As a general rule, I have found the people honest in proportion as they are stupid.  They are quick-witted whenever the spirit of gain is aroused; and the ease with which they pick up little arts of acquisitiveness does not suggest an integrity proof against temptation.  It is but a negative virtue, rather than that stable quality rooted in the very core of a man’s nature.  I may, perhaps, judge a little harshly; but when one finds the love of gain so strongly developed, so keen and grasping, in combination with the four capital vices of the Norwegians ­indolence, filth, drunkenness, and licentiousness, ­the descent to such dishonest arts as I have described is scarcely a single step.  There are, no doubt, many districts where the people are still untempted by rich tourists and sportsmen, and retain the virtues once ascribed to the whole population:  but that there has been a general and rapid deterioration of character cannot be denied.  The statistics of morality, for instance, show that one child out of every ten is illegitimate; and the ratio has been steadily increasing for the past fifty years.  Would that the more intelligent classes would seriously set themselves to work for the good of “Gamle Norge” instead of being content with the poetical flourish of her name!

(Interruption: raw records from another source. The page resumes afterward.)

{"formula": "AgTi5", "sg": "P-6m2, No. 187", "xc": "HSE06 hybrid DFT", "density of states within about 0.2 eV of the Fermi level [states/eV per atom]": 0.688}
{"formula": "YPd2Al", "sg": "P6_3/mmc, No. 194", "xc": "DFT (PBEsol)", "phonon-limited resistivity at 300 K [μΩ cm]": 15.9}
{"formula": "Na2ScSbTe4", "sg": "P2/m, No. 10", "xc": "DFT (PBEsol)", "lowest optical phonon at the zone centre (negative if imaginary) [cm⁻¹]": 41.30}
{"formula": "Sn2BiSbSe5", "sg": "R3m", "xc": "rVV10", "lowest optical phonon at the zone centre (negative if imaginary) [cm⁻¹]": 22.90}
{"formula": "CsRbSrCaAs2", "sg": "Pmm2, No. 25", "xc": "SevenNet-l3i5 (machine-learned potential)", "energy of mixing from Rb2SrCaAs2 and Cs2SrCaAs2 in the P-4m2 structure [meV/atom]": 2.189}
{"formula": "Sn4S2TeSe", "sg": "Pm", "xc": "DFT-LDA", "computed band gap [eV]": 0.35}
{"formula": "CsMg2Cd2As3", "sg": "Pmmm", "xc": "PET-OMAD-S+D3(BJ) (machine-learned potential)", "remark": "without LO-TO splitting", "top optical phonon [cm-1]": 273}
{"formula": "scheelite-type LuVO4", "sg": "I4_1/a, No. 88", "xc": "DD-r2SCANH", "computed smallest direct gap [eV]": 4.820, "observed": "LuVO4 (I41/amd): band gap = 3.76 eV (optical absorption)"}
{"formula": "MoAl2", "sg": "P2/m, No. 10", "xc": "HSE06 hybrid DFT", "computed band gap [eV]": 0.00, "observed": "MoAl2 (phase not stated): band gap = 0 eV (metallic, no gap)"}
{"formula": "Mg2ZrS3O", "sg": "Cm", "xc": "r2SCAN meta-GGA", "mean distance from O to its 4 nearest neighbours [Å]": 2.308, "mean distance from S to its 4 nearest neighbours [Å]": 2.565}
{"formula": "Sc4PtAg3", "sg": "P4/mmm, No. 123", "xc": "DFT-LDA", "computed band gap [eV]": 0.00}
{"formula": "Nb2MoCo", "sg": "P4/mmm, No. 123", "case": "+3.6% uniaxial strain parallel to [001]", "xc": "r2SCAN meta-GGA", "density of states within about 0.2 eV of the Fermi level [states/eV per atom]": 0.647, "mean Fermi velocity [10⁵ m/s]": 3.836, "spin polarisation near the Fermi level [%]": 47.68, "largest spin moment on one atom [μB]": 1.633, "energy relative to the unstrained cell [meV/atom]": 15.44, "uniaxial stress, positive in tension [GPa]": 8.425}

The following day, from Naes to Green, was a continuation of our journey down the Hallingdal.  There was little change in the scenery, ­high fir-wooded mountains on either hand, the lower slopes spotted with farms.  The houses showed some slight improvement as we advanced.  The people were all at work in the fields, cutting the year’s satisfactory harvest.  A scorching sun blazed in a cloudless sky; the earth was baked and dry, and suffocating clouds of dust rose from under our horses’ hoofs.  Most of the women in the fields, on account of the heat, had pulled off their body-sacks, and were working in shifts made on the same principle, which reached to the knees.  Other garments they had none.  A few, recognising us as strangers, hastily threw on their sacks or got behind a barley-stack until we had passed; the others were quite unconcerned.  One, whose garment was exceedingly short, no sooner saw us than she commenced a fjeld dance, full of astonishing leaps and whirls to the great diversion of the other hands.  “Weel done, cutty sark!” I cried; but the quotation was thrown away upon her.

Green, on the Kroder Lake, which we did not reach until long after dark, was an oasis after our previous experience.  Such clean, refined, friendly people, such a neat table, such excellent fare, and such delicious beds we had certainly never seen before.  Blessed be decency! blessed be humanity! was our fervent ejaculation.  And when in the morning we paid an honest reckoning and received a hearty “lycksame resa!” (a lucky journey!) at parting, we vowed that the place should always be green in our memories.  Thence to Kongsberg we had fast stations and civilised people; the country was open, well settled, and cultivated, the scenery pleasant and picturesque, and, except the insufferable heat and dust, we could complain of nothing.